Hancheng Min, René Vidal
TL;DR
The work tackles the vulnerability of gradient-flow trained networks to adversarial perturbations under data with latent subclasses. By contrasting vanilla ReLU (p=1) with a generalized polynomial ReLU (p≥2), it shows that gradient bias can either align neurons with average class centers (harmful to robustness) or with subclass centers (robust, under certain data structures). The authors provide theoretical results and conjectures linking activation choice, neuron alignment, and robustness, complemented by numerical experiments on synthetic data and real datasets (e.g., MNIST parity and Caltech256 with a pre-trained feature extractor).
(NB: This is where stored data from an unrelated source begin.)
RhBi2 (P21/c): calculated and measured properties

Density
- calculated, r²SCAN+rVV10: 11.81 g/cm³
- calculated, r2SCAN: 11.63 g/cm³
- calculated, PBE: 11.36 g/cm³
- calculated, PBEsol: 11.88 g/cm³
- experiment: 11.94 g/cm³ (α, X-ray)
- experiment: 11.79 g/cm³ (arsenopyrite, 298 K)
- experiment: 11.86 g/cm³ (α, pycnometric)
- experiment: 12.06 g/cm³ (α, powder, 293 K, annealed at 250 C, immersion in CCl4)

Volume
- calculated, r2SCAN: 24.79 Å³/atom
- calculated, PBE: 25.38 Å³/atom
- calculated, PBEsol: 24.19 Å³/atom
- calculated, MACE-MPA-0 (machine-learned potential): 25.36 Å³/atom
- calculated, r²SCAN+D3(BJ)-ATM: 24.46 Å³/atom
- calculated, revPBE: 25.73 Å³/atom
- calculated, SevenNet-0 (machine-learned potential): 25.47 Å³/atom
- calculated, r²SCAN+rVV10: 24.4 Å³/atom
- experiment: 24.14 Å³/atom (diffraction)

The key finding is that a suitably designed pReLU activation can yield $O(1)$-robustness against adversarial attacks in shallow networks, highlighting the critical interplay between data geometry and architectural inductive biases for practical robustness gains.
Abstract
The implicit bias of gradient-based training algorithms has been considered mostly beneficial as it leads to trained networks that often generalize well. However, Frei et al. (2023) show that such implicit bias can harm adversarial robustness. Specifically, they show that if the data consists of clusters with small inter-cluster correlation, a shallow (two-layer) ReLU network trained by gradient flow generalizes well, but it is not robust to adversarial attacks of small radius. Moreover, this phenomenon occurs despite the existence of a much more robust classifier that can be explicitly constructed from a shallow network. In this paper, we extend recent analyses of neuron alignment to show that a shallow network with a polynomial ReLU activation (pReLU) trained by gradient flow not only generalizes well but is also robust to adversarial attacks. Our results highlight the importance of the interplay between data structure and architecture design in the implicit bias and robustness of trained networks.